SAE J1772 goes further still, by uniquely defining communications between an EV/PHEV and off-board charger and the Smart Grid via what’s known as Power Line Communications (PLC) technology for enabling vehicle-to-grid (V2G) communications without requiring changes such as the addition of another pin to the coupler architecture.

Another example of the “back office” needs for the EV market is the ongoing work being done on the IEEE P2030.1 Guide for Electric-Sourced Transportation Infrastructure standards project, said Reidy.

Work is being carried out by four task forces—vehicle technology (including charging systems), electric grid (from generation to consumer), roadmap (including privacy and roaming) and communication/cyber security—and then integrated within the full working group for broader discussion and input, she noted.

“The Smart Grid effort is different in the sweep of technologies, industries and markets that it touches. For manufacturers, utilities, governments and consumers are to realize the Smart Grid's benefits as quickly and cost-effectively as possible, the global standards community must operate cooperatively to logically integrate the work across technology spaces,” Reidy added.

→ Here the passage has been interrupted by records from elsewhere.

compound, space group, case, method, remark, result
ZnPdF6, No. 148, Zn-site Li (Li_Zn), ML-DD-RSH-CAM, further charges may be stable, transition level above valence band (0/-1) 2.16 eV
Sr2GdCu3O7, No. 47, -, ML-r2SCAN, -, plasma frequency 2.32 eV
Using Np1 P4? Its ML-estimated enthalpy of formation is -0.67 eV atom⁻¹.
Using Bi2 S11 Sn4 Th2? Its ML-estimated enthalpy of formation is -0.97 eV atom⁻¹.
## RhSiO4 (Cmmm, no. 65)
ML-DFT (r2SCAN) results
E_f: -1.82 eV atom⁻¹

## glassy indium-barium-selenium (46 at.% In, 25 at.% Ba and 29 at.% Se)
ML-r²SCAN with HSE06's shift results
remark: a learned potential made the glass; this method failed a lab check
predicted Tauc-plot optical bandgap: 1.26 eV

## amorphous As95Sr5 oxynitride with 35% N
ML-hybrid DFT (HSE06) results
remark: a learned potential made the glass
predicted bandgap energy with band tails included: 3.20 eV

## Ac2LiHS3 (Immm, no. 71)
ML-r²SCAN+rVV10 results
predicted bandgap energy: 1.77 eV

A fitted model's guesses for real and hypothetical materials (not simulated directly):

crystal; method; remark; effective workfunction Φ_eff [eV]
crystalline Hf3WN4 on amorphous Al2O3; ML-DFT-r2SCAN; "a learned potential made the glass; this method failed a lab check"; 4.87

monoclinic Ni₃BiO₈ in #12, 300 K by ML-r2SCAN+U => lattice thermal conductivity 16.8 W m-1 K-1
tetragonal BeMg₃O₄ in #115 by ML-DFT (r2SCAN) => max. shear d coefficient 11.0 pC/N
orthorhombic SrB₂Se₂S₂ in #66 by ML-r2SCAN+rVV10 => electron effective mass along the c axis 0.76 m₀
rhombohedral Co₃CuO₄ in #166 by ML-r2SCAN+U shifted to the HSE06 gap => direct-transition absorption onset at α = 1 × 10⁴ cm⁻¹ 3.05 eV
monoclinic TeSeO₄ in #9, V_O, at the defect's most favorable μ limit by ML-r2SCAN with HSE06 band edges (remark: further charges may be stable) => formation energy in the -1 charge state with the Fermi level at the valence band maximum 4.23 eV
monoclinic HgTiP₂O₈ in #15 by ML-DFT (r2SCAN) => ΣI_IR 15643 km/mol
monoclinic Ga₂CaCuSi₃BN₈ in #7 by ML-hybrid DFT (HSE06) => volume per atom 10.4 Å^3/atom
Fm-3m NbC(100) on P42/mnm TiO2(101), fit 2 by ML-r2SCAN+rVV10 with HSE06 band edges (remark: this method failed a lab check) => hole Schottky barrier 2.91 eV
orthorhombic CuIr₆Ni₅ in #71 by ML-DFT (r2SCAN) => ρ × λ (best axis) 8.3 ×10⁻¹⁶ Ω m²
ThPdSn in Pnma by ML-DFT (r2SCAN) => elastic tensor component C12 76 GPa
Nb2Gd4Ga3C3 in C2/m by ML-DFT (r2SCAN) => largest atom-resolved magnetic moment 7.2 μ_B
ScZnCuZr in F-43m by ML-DFT (r2SCAN) (remark: probably metallic, and in good metals electrons carry most of the heat) => minimum lattice thermal conductivity 0.84 W m-1 K-1
N26H26O8 in P-1 by ML-r2SCAN+rVV10 shifted to the HSE06 gap => predicted absorption threshold measured from the band-gap energy 0.063 eV
orthorhombic Fe₆Y₄N₅ in #60 by ML-DFT (r2SCAN) => magnetisation μ0M 0.030 T
tetragonal CoZrHf₂ in #123 by ML-DFT (r2SCAN) => Re(ε) at 633 nm -2.9
AlAs₀.₄₃₇₅P₀.₅₆₂₅/In₀.₃₁₂₅Al₀.₅₆₂₅Ga₀.₁₂₅As heterostructure (substrate: GaAs(001)) by ML-HSE06 + spin-orbit coupling => predicted bandgap of the second layer 1.71 eV
monoclinic V₅TiN₃ in #8, v_N (q = 0) by ML-DFT (r2SCAN) => change in total cell magnetization due to one vacancy 0.004 μ_B
tetragonal Pb₂CsAs₅O₁₅ in #114 by ML-DFT (r2SCAN) => cohesive energy of the solid 4.20 eV/atom
monoclinic Au₃Cu₄Pd₂ in #12 by ML-DFT (r2SCAN) => Re(ε) at 633 nm -9.5
Ga₂O₃ (011̄2) [R3̄c] covered by YNiSb (110) [F4̄3m] by ML-r2SCAN+rVV10 with HSE06 band edges => CBM of the film relative to the substrate -0.42 eV
tetragonal BiAg₂Pd₉ in #123 by ML-DFT (r2SCAN) => luminous transmittance of a 10 nm thick film 23.7 %
Pm-3m NbO(100) on P63/mmc NbSe2(0001) by ML-r2SCAN+rVV10 => CPD -2.49 eV
tetragonal Pt₂Rh₅W in #139 by ML-DFT (r2SCAN) => density of states at the Fermi energy 0.82 per eV per atom
tetragonal Ga₄Ti₂Ca in #139 by ML-DFT (r2SCAN) => elastic tensor component C33 170 GPa
tetragonal Mg₄Bi₄Se₃ in #79 by ML-DFT (r2SCAN) => volume per atom 29.2 Å^3/atom
hexagonal Pt₈LaCaB₂ in #191 by ML-DFT (r2SCAN) => reflectance at a wavelength of 650 nm 59.6 %
glassy SiO₂-Al₂O₃-GeO₂ (25 mol% Al₂O₃ and 6.2 mol% GeO₂, balance SiO₂) by ML-r2SCAN with HSE06's shift (remark: a learned potential made the glass; this method failed a lab check) => index of refraction at 633 nm 1.535
rhombohedral AgInNa₂Br₆ in #146 by ML-r2SCAN + spin-orbit coupling => valence-band spin splitting 18.40 meV
Pm-3m YB6(111) on Cmce Ba5Sb4(201), fit 3 by ML-r2SCAN+rVV10 with HSE06 band edges (remark: this method failed a lab check) => hole Schottky barrier 0.36 eV
NaCoHf2F11 in C2/m by ML-r2SCAN+U => maximum local spin magnetic moment μ_spin within a sphere 2.68 μ_B
trigonal Mo₂ZrO₈ in #163 by ML-r2SCAN+rVV10 shifted to the HSE06 gap => refractive index for 589 nm light polarised normal to the c axis 2.09
orthorhombic ordered Hf₀.₅Zr₀.₅O₂ in #65, (010)-oriented surface by ML-DFT (r2SCAN) => predicted band gap energy at the crystal face 3.93 eV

In the past, SDOs of “standards-development organizations” tended to work chronologically, one after another, almost in a vacuum from one another, she pointed out. But now, if an SDO missed a development in a related industry while working on its own standard for the Smart Grid, that SDO could be sending its stakeholders in the wrong direction—or in the right direction but much more slowly than is necessary.

“There are so many tentacles and the velocity of development is so great, that the Smart Grid demands a new, more coordinated mode,” Reidy stressed.

These are but some examples of the many, many complicated issues that need to be sorted out and solved into order to make EVs a productive alternative to their gasoline- and diesel-powered opposites.